Source of article 2's Company - Magnus Insights.

All of us who work with, for, or who are, lawyers, have heard it over and over, “there are too many lawyers/lawsuits” or “lawsuits are frivolous.” Sometimes this includes a reference to McDonald’s and coffee, but it is a comment that we at Magnus hear often in some form. I heard it recently when asked what I do for work – “I’m a trial consultant, all my clients are lawyers…” The person’s comments were along the above noted lines. That day I paused and then I explained that, in 25+ years consulting on cases, I can think of very few that were frivolous, if any.

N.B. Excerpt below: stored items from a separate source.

{"compound": "Al2LaO6Y", "space_group": "R32, #155", "method": "GGA-PBE", "formation energy from the elements [eV atom⁻¹]": -3.30}
{"compound": "AgAl3", "space_group": "P-6m2", "method": "PET-MAD-S 1.6 (machine-learned potential)", "formation energy from the elements [eV atom⁻¹]": 0.00}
CCSD(T)//PBE0-D3(BJ) predicts that the gas-phase reaction InCl2(NHEt) → InHCl2 + HN=CHMe (remark: not checked against measurements) has a heat of reaction at 298 K (ΔH, negative if exothermic) of 92.2 kJ mol⁻¹.
rev-vdW-DF2 predicts that the reaction CH2N* → CH2* + N* on Ni-terminated δ-Ni2Si(100) (axes b < a < c) (remark: not checked against measurements) has an energy of reaction with all species adsorbed separately of 0.54 eV.
rev-vdW-DF2 gives the reaction Al(CH2CHCH2)(CH3)* → Al(CH2CHCH2)* + CH3* on Al/Ir-terminated IrAl(110) (remark: this method missed its lab check; the saddle has no imaginary mode on a rigid slab) an E_a from the adsorbed reactant of 0.93 eV.
r2SCAN+rVV10 predicts that AlN(10-10), with one OH on each top Al and one H on each top N, after adsorbing 2.2 HCl per nm² (in-plane supercell area: 0.93 nm2) (remark: a rebuilt layer, which a real surface needn't reach; the starting surface has a lower form) has a mean net atomic charge (Bader) of added H with 1 N neighbours of 0.43 e and a mean H-N bond distance for added H coordinated to 1 N of 1.030 Å.
transition-state theory on r2SCAN+rVV10 gives the reaction O-[C3H9Si]* + Hf(NMe2)4 → O-Hf(NMe2)3* + [C3H9Si]NMe2 (Hf(NMe2)4 = tetrakis(dimethylamido)hafnium) at a full inhibitor layer of (dimethylamino)trimethylsilane (bound by SiMe3(NMe2) + H* → SiC3H9* + C2H7N; 2.0 per nm²), less one molecule per cell, on β-Si3N4(0001) surface with OH and NH densities of 6.0 and 6.0 nm⁻², respectively (1.50 nm² surface unit cell, gas-phase pressure of 10 Pa) (remark: not checked against measurements; an unconfirmed saddle; the separated products may be too high; the slab has a lower form; with estimated vibrations) a log10 of the net rate per site in s⁻¹ at 150 °C, for this reaction in the absence of competing ones of -18.0, a log10 of the net rate per site in s⁻¹ at 250 °C, for this reaction in the absence of competing ones of -14.9 and a log10 of the net rate per site in s⁻¹ at 350 °C, for this reaction in the absence of competing ones of -13.0.
r2SCAN+rVV10//rev-vdW-DF2 gives the reaction Ru(C2H5)Cp(CO)2* + H* → RuCp(CO)2* + C2H6* on Ru(0001) precovered with 10.1 H per nm² (periodic surface cell of 1.59 square nanometres) (remark: the same calculation in rev-vdW-DF2 missed its lab check on clean surfaces' barriers; the barrier may be too high, as the path starts above the reactants' lowest state; the search may have missed a lower arrangement of the layer; the clean surface's cell may differ in width) a TS energy shift, covered minus clean surface, gas-referenced of 0.43 eV.
transition-state theory on r2SCAN+rVV10 gives the reaction OH* + AcOH → OAc* + H2O (AcOH = acetic acid) on OH-terminated amorphous TiO2 (4.1 OH nm⁻²) (1.46 nm² surface unit cell, gas-phase pressure of 10 Pa) (remark: this method missed its lab check on sticking probabilities; one patch of a glass that a learned potential made) an Arrhenius activation energy E_a with the adsorbed state as initial state, T = 250 °C of 0.12 eV, a log10 of the prefactor of the reaction from the adsorbed state in s⁻¹ at 250 °C of 12.7, a log10 of the surface reaction rate constant relative to the adsorbed state, k in s⁻¹, T = 250 °C of 11.5, a log10 of the reverse rate constant in s⁻¹ at 250 °C of 12.3 and a log10 of the reaction probability at 250 °C of 0.0.
PBEsol + Boltzmann transport with a constant relaxation time gives C54 TiGe2 [Fddd] (r²SCAN geometry, a < b < c setting) (remark: the same calculation in r2SCAN missed its lab check on Hall coefficients for a constant mean free path; the mean Hall coefficient's sign depends on the scattering that is assumed) an ordinary low-field Hall coefficient R_H for B ∥ a at 295 K (negative for electrons) of -0.843 ×10⁻¹⁰ m³/C, an ordinary low-field Hall coefficient R_H for B ∥ b at 295 K (negative for electrons) of -1.36 ×10⁻¹⁰ m³/C, an ordinary Hall coefficient R_0 in the low-field limit (T = 295 K, H ∥ c, negative for electrons) of -1.23 ×10⁻¹⁰ m³/C and an orientationally averaged weak-field ordinary Hall coefficient at 295 K of -1.14 ×10⁻¹⁰ m³/C.
rev-vdW-DF2 on r2SCAN+rVV10 geometries predicts that one H2 molecule on free-standing monolayer 1H-MoS2 with O in place of one S of the upper face (remark: r2SCAN+rVV10 missed its lab check on the few such cases measured) has an adsorption energy (in its physisorption well on the upper side, negative if bound) of -0.087 eV.
PBE0-D3(BJ)//ωB97X-D3(BJ) predicts that the gas-phase electron-impact dissociative ionization SiF(NH2) + e⁻ → F⁺ + Si(NH2) + 2e⁻ (remark: not checked against measurements) has a 0 K thermochemical limit for the reaction of 23.54 eV.
r2SCAN + transition-state theory with r2SCAN vibrations gives HfSi2 [Cmcm] (0.2 at.% excess Si) (remark: this method missed its lab check on diffusion in compounds; a lower path may exist) a local Arrhenius slope −k_B ∂ln D/∂(1/T) at 300 °C for net-transport, non-tracer D of Si along c of 1.30 eV, a log10 of the mass-transport (non-tracer) diffusion coefficient of Si along the c axis in cm²/s at 100 °C of -19.8, a log10 of the mass-transport (non-tracer) diffusion coefficient of Si along the c axis in cm²/s at 300 °C of -13.7, a log10 of the mass-transport (non-tracer) diffusion coefficient of Si along the c axis in cm²/s at 400 °C of -12.0, a pre-exponential factor of the net-transport (non-tracer) diffusion coefficient of Si along the c axis of 0.006 cm²/s and an activation volume of the non-tracer, net-transport diffusivity of Si in the [001] direction of 1.07 atomic volumes.
transition-state theory on HSE06-D3(BJ)//r2SCAN+rVV10 predicts that the reaction O-[C3H9Si]* + HfCl4 → O-HfCl3* + [C3H9Si]Cl at a full inhibitor layer of (dimethylamino)trimethylsilane (bound by SiMe3(NMe2) + H* → SiC3H9* + C2H7N; 2.7 per nm²) on OH-terminated amorphous Al2O3 (7.2 OH nm⁻²) (1.11 nm² surface unit cell, gas-phase pressure of 10 Pa) (remark: not checked against measurements; one patch of a glass that a learned potential made; the slab has a lower form; with estimated vibrations) has a log10 of the surface reaction rate constant relative to the adsorbed state, k in s⁻¹, T = 250 °C of 0.3.
DFT-PBEsol gives anatase TiO2 with 1 Ti replaced by Zr in a supercell of 8 formula units (film with 0% equibiaxial strain in the (101) plane, P-42m symmetry, axes labeled as in undistorted anatase) (remark: the same calculation in r2SCAN+rVV10 missed its lab check; r2SCAN+rVV10 missed a lab check of how strain shifts anatase's soft mode) a soft-mode frequency (E ∥ a) of 88 cm-1, a frequency of the b-polarised soft phonon of 87 cm-1, a frequency of the soft mode polarized along c of 295 cm-1, a soft-mode fraction of the ionic dielectric tensor component ε_ion,aa of 0.36, a fraction of the b-axis ionic permittivity due to the soft mode of 0.36 and a soft-mode fraction of the ionic dielectric constant along c of 0.46.
HSE06 ΔSCF on r2SCAN geometries gives a nearest-neighbor O_i–B_Si pair in zinc blende Si0.5Ge0.5 (an ordered alloy, charge -1, atom: Ge with 1 O at 1.81 Å, 1 B at 2.09 Å and 2 Si at 2.41 Å, 1.8 Å from the defect) (remark: such values missed their lab check; one k-point can split like atoms by about 0.3 eV; it made Ge-O's shifts about four times too small) a Ge 2p core-level shift (CLS) referenced to the ideal bulk crystal of -0.03 eV.
harmonic transition-state theory on RPBE//rev-vdW-DF2 gives the bond scission of adsorbed CH2N that gives CH2* and N* on rhodium (111) a log10 of the forward rate coefficient in s⁻¹ at 200 °C of -2.4, a log10 of the forward rate coefficient in s⁻¹ at 300 °C of 0.4, a log10 of the forward rate coefficient in s⁻¹ at 400 °C of 2.3 and a log10 k_b (s⁻¹ per site, unit coverages) at 300 °C of 0.0.
r2SCAN+rVV10 predicts that the noncentrosymmetric orthorhombic Pca2₁ polymorph of HfO2 (film orientation (011), biaxial strain +3%, switching mode uniform, path via Pbcm with O through the cation planes) (remark: not checked against measurements) has a ferroelectric switching barrier of 160.6 meV per formula unit, a spontaneous polarisation along c, taken as half the switched charge of 74.6 μC/cm2 and a spontaneous polarization along the film normal of 51.1 μC/cm2.
HSE06 (relaxed in HSE06) predicts that an interstitially incorporated O2 molecule in underdense amorphous InGaZnO4 (density 5.53 g cm⁻³) (remark: a learned potential made the glass; not checked against measurements, and a related check on crystals missed) has a standard deviation over sites beside voids of the effective correlation energy U of 0.41 eV.
transition-state theory with Eckart tunneling on ωB97M-V//ωB97X-D3(BJ) gives the gas-phase protolysis IrF6 + N2H4 → Ir(NH2NH)F5 + HF (remark: this method missed its lab check on rates; in ωB97M-V at 300 °C it's limited by collisions, so only an upper bound; spin-contaminated; one step's saddle wasn't found in DFT; needs a change of spin, so may be far slower; overstated, as the saddle lies below the reactants; strong spin-orbit coupling is left out) a log10 of the reaction probability per collision (100 °C, doublet path, high-pressure limit) of 0.0, a log10 of the reaction probability per collision (200 °C, doublet path, high-pressure limit) of 0.0, a log10 of the reaction probability per collision (300 °C, doublet path, high-pressure limit) of 0.0 and a log10 of the reaction probability per collision (400 °C, doublet path, high-pressure limit) of 0.0.
PBE0-D3(BJ)//ωB97X-D3(BJ) gives the gas-phase dissociation MoCl2Br3 → MoClBr3 + Cl (remark: not checked against measurements) a D_0 of 1.84 eV.
r2SCAN+rVV10 gives Cl-modified α-quartz SiO2(0001) with Cl in place of 0.7 OH per nm², on a surface of 9.7 geminal silanols per nm² (in-plane supercell area: 1.44 nm2) a mean net atomic charge (Bader) of added Cl with 1 Si neighbours of -0.77 e and a mean Cl-Si bond distance for added Cl coordinated to 1 Si of 2.051 Å.
ωB97M-V//r2SCAN+rVV10 gives the ligand transfer F* + BCl3 → Cl* + BFCl2, which hands Cl to a top Zr atom (originally bonded to 6 F) on β-ZrF4(-111) (1.80 nm² cell) (remark: not checked against measurements) an adsorption energy E_ads prior to reaction, with negative values for exothermic adsorption of -0.54 eV, a reaction energy at infinite separation of both reactants and products of -0.32 eV, an E(adsorbed products) − E(separated reactants) of -0.76 eV and a desorption energy of the volatile product of 0.44 eV.
r2SCAN+rVV10 predicts that the reaction O-[C3H9Si]* + Hf(NMe2)4 → O-Hf(NMe2)3* + [C3H9Si]NMe2 (Hf(NMe2)4 = tetrakis(dimethylamido)hafnium) at a full inhibitor layer of (dimethylamino)trimethylsilane (bound by SiMe3(NMe2) + H* → SiC3H9* + C2H7N; 2.7 per nm²) on a-MoO3 surface (4.1 OH nm⁻²) representing the native oxide of molybdenum (1.46 nm² periodic slab model) (remark: not checked against measurements; its electronic state is in doubt; one patch of a glass that a learned potential made) has a reaction energy including product desorption, relative to the separated reactants of -1.09 eV.
PW6B95-D3(BJ)//ωB97X-D3(BJ) gives the product complex for the gas-phase ligand-exchange reaction InCl3 + Zn(C2H5)2 → In(C2H5)Cl2 + Zn(C2H5)Cl (spin-zero state) (remark: not checked against measurements) a H_rel (298 K, separated reactants as zero) of -169.9 kJ mol⁻¹.
HSE06 on r2SCAN geometries predicts that an O atom (bonded to 4 In at 2.14 to 2.35 Å) in amorphous indium gallium oxide with an atomic In:Ga ratio of 3:1 (undefected host, quenched structure no. 4) (remark: such values missed their lab check; a learned potential made the glass) has a C_Q(¹⁷O) of 3.07 MHz.
B3LYP-D4/C-PCM predicts that Si–O bond scission in aqueous Si(OSiH3)2F-OSiH3, a molecular model of SiO2, by H2O with the aid of H3PO4 (3 additional explicit water molecules, 1 M etchant, associative mechanism) (remark: this method missed its lab check) has a G(top) − G(bottom) at 25 °C for the two points that set the ωB97M-V barrier of 64.7 kJ mol⁻¹.
harmonic transition-state theory on optB88-vdW//rev-vdW-DF2 gives the reaction CH3CH2CHC* → CH3CHCHC* + H* on Al/Sc-terminated Al3Sc(111) (remark: the same calculation in rev-vdW-DF2 missed its lab check on barriers) a log10 of the forward rate coefficient in s⁻¹ at 200 °C of 6.9, a log10 of the forward rate coefficient in s⁻¹ at 300 °C of 7.9, a log10 of the forward rate coefficient in s⁻¹ at 400 °C of 8.5 and a log10 k_b (s⁻¹ per site, unit coverages) at 300 °C of 8.6.
r2SCAN with HSE06 band edges gives interstitial Ru in Cu2O [Pn-3m] (in the growth that favours it most, with chemical potentials relative to the elements of -0.45 eV for Ru) (remark: a lower state may be missing; the defect may not keep this charge in a larger cell; not checked against measurements) a ΔE_f(q = -2) with the Fermi energy at the VBM of 8.06 eV and a ΔE_f(q = -3) with the Fermi energy at the VBM of 10.72 eV.
PBEsol at r2SCAN's lattice gives a nearest-neighbor H_i–N_O pair in wurtzite ZnO [P63mc] (q = 0, point group Cs) a H···O distance from the defect H atom to the nearest acceptor it points toward of 2.289 Å and a N–H bond length at the defect of 1.045 Å.
optB86b-vdW on r2SCAN geometries predicts that dissolved Co in NbN [P-6m2] (rich limits set by the pure elements or spontaneous vacancies, ignoring other compounds) (remark: not checked against measurements) has an equilibrium E_a for interstitial diffusion from the ground-state site, Nb-rich of 5.87 eV and an equilibrium E_a for interstitial diffusion from the ground-state site, N-rich of 8.54 eV.
HISS predicts that interstitial H in non-crystalline Ga-Zn oxide of metal ratio Ga:Zn = 1:1 (remark: a learned potential made the glass; not checked against measurements; in r2SCAN it would probably ionise first at some sites) has a SD over sites of the lowest one-hop barrier, H moving among the metal atoms, q = -1 of 0.47 eV.
CCSD(T)//ωB97X-D3(BJ) gives gas-phase CH2SiH3 fragmenting into SiH3CH and atomic hydrogen (parent molecule: silylmethyl radical) (remark: not checked against measurements) a D_0 of 4.39 eV.
r2SCAN with semicore states gives a Ga atom (bonded to 5 O at 1.82 to 2.10 Å) in amorphous phase of In-Ga-Zn-O with 2:2:1 cation stoichiometry (undefected host, quenched structure no. 7) (remark: such values missed their lab check; a learned potential made the glass) a ⁷¹Ga quadrupole coupling C_Q (eQV_zz/h) of 14.3 MHz.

Calculated properties

[PET-OMAD-S (machine-learned potential)] In2Sb5 in R-3m: bulk modulus K = 51 GPa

DFT results

1. tetragonal BaO2 (I4/mmm), +2.4% shear strain between [001] and [110]: r²SCAN strain energy 0.929 meV/atom, shear stress σ_s 0.750 GPa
r²SCAN+rVV10 on r²SCAN geometries predicts that interstitially incorporated Al in amorphous Al₃O₃N (charge +1, Fermi level at mid-gap, mean over cells' lowest sites) (remark: not checked against measurements; a learned potential made the glass) has a heat of solution relative to bulk Al of 0.22 eV and a dissolution energy with respect to a free Al atom of -3.52 eV.

rev-vdW-DF2 on r²SCAN+rVV10 geometries predicts that one H2 molecule in hydrogenated amorphous silicon carbonitride (SiCN:H) with 39% H (modelled as Si36N22C28H54) (at one cell's lowest site, centred 2.2 Å from the nearest atom of the undisturbed glass, closest contact H to H 2.17 Å) (remark: not checked against measurements; the glass is a bond-switching model) has an incorporation energy E_inc (free-gas reference, negative means bound) of -0.13 eV.

r²SCAN+rVV10 on r²SCAN geometries predicts that interstitially incorporated Bi in amorphous SiO₂ (charge +1, Fermi level at mid-gap, mean over cells' lowest sites) (remark: not checked against measurements; a learned potential made the glass) has a heat of solution relative to bulk Bi of 2.40 eV and a dissolution energy with respect to a free Bi atom of -0.14 eV.

r²SCAN+rVV10 predicts that one H2 molecule in borosilicate glass (Si₃₀B₈O₇₂ model, Si:B = 15:4) (at one cell's lowest site, centred 2.98 Å from the nearest atom of the undisturbed glass, closest contact H to O 2.68 Å) (remark: not checked against measurements; the glass is a bond-switching model) has an incorporation energy E_inc (free-gas reference, negative means bound) of -0.13 eV and a zero-point vibrational energy (ZPVE) correction to the solution energy of 0.05 eV.

PBEsol on r²SCAN geometries gives the Ag(Si) defect in moly disilicide (No. 139) (remark: not checked against measurements; may not be converged with the cell's size) an E_sol(Ag), μ_Ag = E_bulk(Ag), μ_Si = E_bulk(Si) of 2.87 eV.

optB86b-vdW on r²SCAN geometries gives the Co(Cu) defect in copper (No. 225) (remark: not checked against measurements) a heat of solution of Co from bulk cobalt of 0.69 eV.

r²SCAN+rVV10 on rescaled r²SCAN geometries gives H trapped at a vacancy in W (Im-3m) (H next to 5 W, including the vacancy's formation, H taken from H2 gas) (remark: not checked against measurements; it has a very soft mode at the vacancy, so its vibrations are rough) a ΔE_sol (with r2SCAN ZPE correction) of 3.30 eV.

r²SCAN+rVV10 on rescaled r²SCAN geometries predicts that the V_Sc–C complex in scandium trialuminide (No. 221) (C next to 4 Al and 1 Sc, including the vacancy's formation, C taken from diamond, removed Sc referred to the pure element) (remark: not checked against measurements; a site further from the vacancy may bind it more) has a solution energy without ZPE correction of 3.66 eV.

DD-PBE0 on r²SCAN geometries gives an interstitial metal atom, La, in a-SiN:H with hydrogen concentration of 20 at.% (charge +3, Fermi level at mid-gap, mean over cells' lowest sites) (remark: not checked against measurements; the glass is a bond-switching model; the guest binds to a flaw of the glass in some cells) a dissolution energy with respect to a free La atom of -4.83 eV.

rev-vdW-DF2 on r²SCAN+rVV10 geometries gives one NH3 molecule in OSG (SiCOH) with a Si-CH₂-Si to Si-O-Si ratio of 1:3 (Si₃₂C₁₆O₄₈H₃₂ cell) (at one cell's lowest site, centred 2.35 Å from the nearest atom of the undisturbed glass, closest contact H to O 2.16 Å) (remark: not checked against measurements; the glass is a bond-switching model) an incorporation energy E_inc (free-gas reference, negative means bound) of -0.48 eV.

r²SCAN on rescaled RPBE geometries predicts that one oxygen atom captured by a single vacancy in cobalt metal (No. 225) (ferromagnetic, O next to 5 Co, including the vacancy's formation, O taken from H2O with release of H2) (remark: not checked against measurements; this functional tends to overestimate metals' moments) has a solution energy without ZPE correction of 2.85 eV and an E_sol incl. RPBE ZPE of 2.62 eV.

r²SCAN on r²SCAN+rVV10 geometries gives one NH3 molecule in phosphosilicate glass with one P to eight Si (modelled as Si32P4O74) (at one cell's lowest site, centred 2.41 Å from the nearest atom of the undisturbed glass, closest contact H to O 1.80 Å) (remark: not checked against measurements; the glass is a bond-switching model) an incorporation energy E_inc (free-gas reference, negative means bound) of -0.45 eV.

optB86b-vdW on r²SCAN geometries predicts that W on Ti's site in TiAl3 (I4/mmm) (remark: not checked against measurements) has an E_sol(W), μ_W = E_bulk(W), μ_Ti = E_bulk(Ti) of 0.73 eV.

rev-vdW-DF2 on r²SCAN+rVV10 geometries predicts that one NH3 molecule in porous methylated silica glass (SiCOH) containing two CH3 groups per three Si (modeled by Si₂₇C₁₈O₄₅H₅₄) (at one cell's lowest site, centred 2.71 Å from the nearest atom of the undisturbed glass, closest contact H to H 2.30 Å) (remark: not checked against measurements; the glass is a bond-switching model) has an incorporation energy E_inc (free-gas reference, negative means bound) of -0.38 eV.

DFT (r2SCAN) predicts that interstitially incorporated Ba in amorphous SiO₂ (charge +2, Fermi level at mid-gap, mean over cells' lowest sites) (remark: not checked against measurements; a learned potential made the glass) has a heat of solution relative to bulk Ba of -2.93 eV and a dissolution energy with respect to a free Ba atom of -4.94 eV.

PBEsol on r²SCAN geometries gives interstitially incorporated Mo in amorphous Si₄O₅N₂ (charge +3, Fermi level at mid-gap, mean over cells' lowest sites) (remark: not checked against measurements; a learned potential made the glass) a heat of solution relative to bulk Mo of 7.59 eV and a dissolution energy with respect to a free Mo atom of 0.47 eV.

PBEsol on r²SCAN geometries predicts that the Sn(Ti) defect in AlN₂Ti (No. 141) (an ordered alloy) (remark: not checked against measurements) has an E_sol(Sn), μ_Sn = E_bulk(Sn), μ_Ti = E_bulk(Ti) of 6.26 eV.

PBEsol on r²SCAN geometries gives an extra Mo atom in amorphous Zr2Al2O7 (charge +4, Fermi level at mid-gap, mean over cells' lowest sites) (remark: not checked against measurements; a learned potential made the glass) a heat of solution relative to bulk Mo of 1.39 eV and a dissolution energy with respect to a free Mo atom of -5.73 eV.

r²SCAN on r²SCAN+rVV10 geometries gives one H2 molecule in amorphous SiO₂ structure of typical density obtained via bond-switching moves (at one cell's lowest site, centred 2.81 Å from the nearest atom of the undisturbed glass, closest contact H to O 2.57 Å) (remark: not checked against measurements; the glass is a bond-switching model) an incorporation energy E_inc (free-gas reference, negative means bound) of -0.02 eV.

DFT (r2SCAN) predicts that the Si(Ir) defect in iridium (No. 225) (remark: not checked against measurements) has a heat of solution of Si from bulk silicon of -0.47 eV.

RPBE on r²SCAN geometries gives the Ruᵢ defect in divanadium nitride (No. 162) (remark: not checked against measurements) a heat of solution of Ru from bulk ruthenium of 4.60 eV.

DFT (r2SCAN) gives interstitially incorporated Mo in amorphous La₂O₃ (charge +6, Fermi level at mid-gap, mean over cells' lowest sites) (remark: not checked against measurements; a learned potential made the glass; the glass settled further in some cells) a heat of solution relative to bulk Mo of 0.30 eV and a dissolution energy with respect to a free Mo atom of -5.31 eV.

RPBE on r²SCAN geometries predicts that an Ag atom occupying a N lattice site in Ti₂CN (I4₁/amd) (alloy with an ordered atomic arrangement) (remark: not checked against measurements) has a defect formation energy of dissolved Ag, chemical potentials set by bulk Ag and N₂ of 7.00 eV.

r²SCAN+rVV10 on rescaled r²SCAN geometries gives the Oᵢ defect in gold (No. 225) (most stable site, O next to 4 Au, O taken from O2 gas) (remark: the same calculation in r2SCAN missed its lab check on heats of solution) a solution energy without ZPE correction of 1.16 eV and a ΔE_sol (with r2SCAN ZPE correction) of 1.18 eV.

I know the cases for which trial consultants are hired are a subset of all that are litigated, but regardless, we see few cases in which someone is not really hurt, or in which money was not lost in a transaction, or some serious event/accident did not occur. Liability may sometimes be tenuous, but that is one reason we are being hired. One important factor is that, by the time a lawyer hires a trial consultant, a significant amount of money has been “spent” or “invested” in the case. It if were frivolous, that would likely not be the case – though some insurance adjusters might differ (and some have, until the mock jury verdicts were in on the case). My perspective is that lawyers and litigation are a form of “check and balance.” In the USA, we have several systems of check and balance whether in government or in the public world. Lawsuits are one of those and I tried to explain this to the uninformed person who made the recent comment. As for the number of lawyers, well, there were 40,000 or so members of the Florida Bar when I first started in the business; now there are 104,000 and growing fast. For some people, this is too many and there are indicators that the numbers impact the business of law. But in the context first described, those law industry specific issues are not being raised. I’m not going to judge whether there are too many lawyers; to me, that just gives me more clients and prospective clients. These things are all a matter of perspective.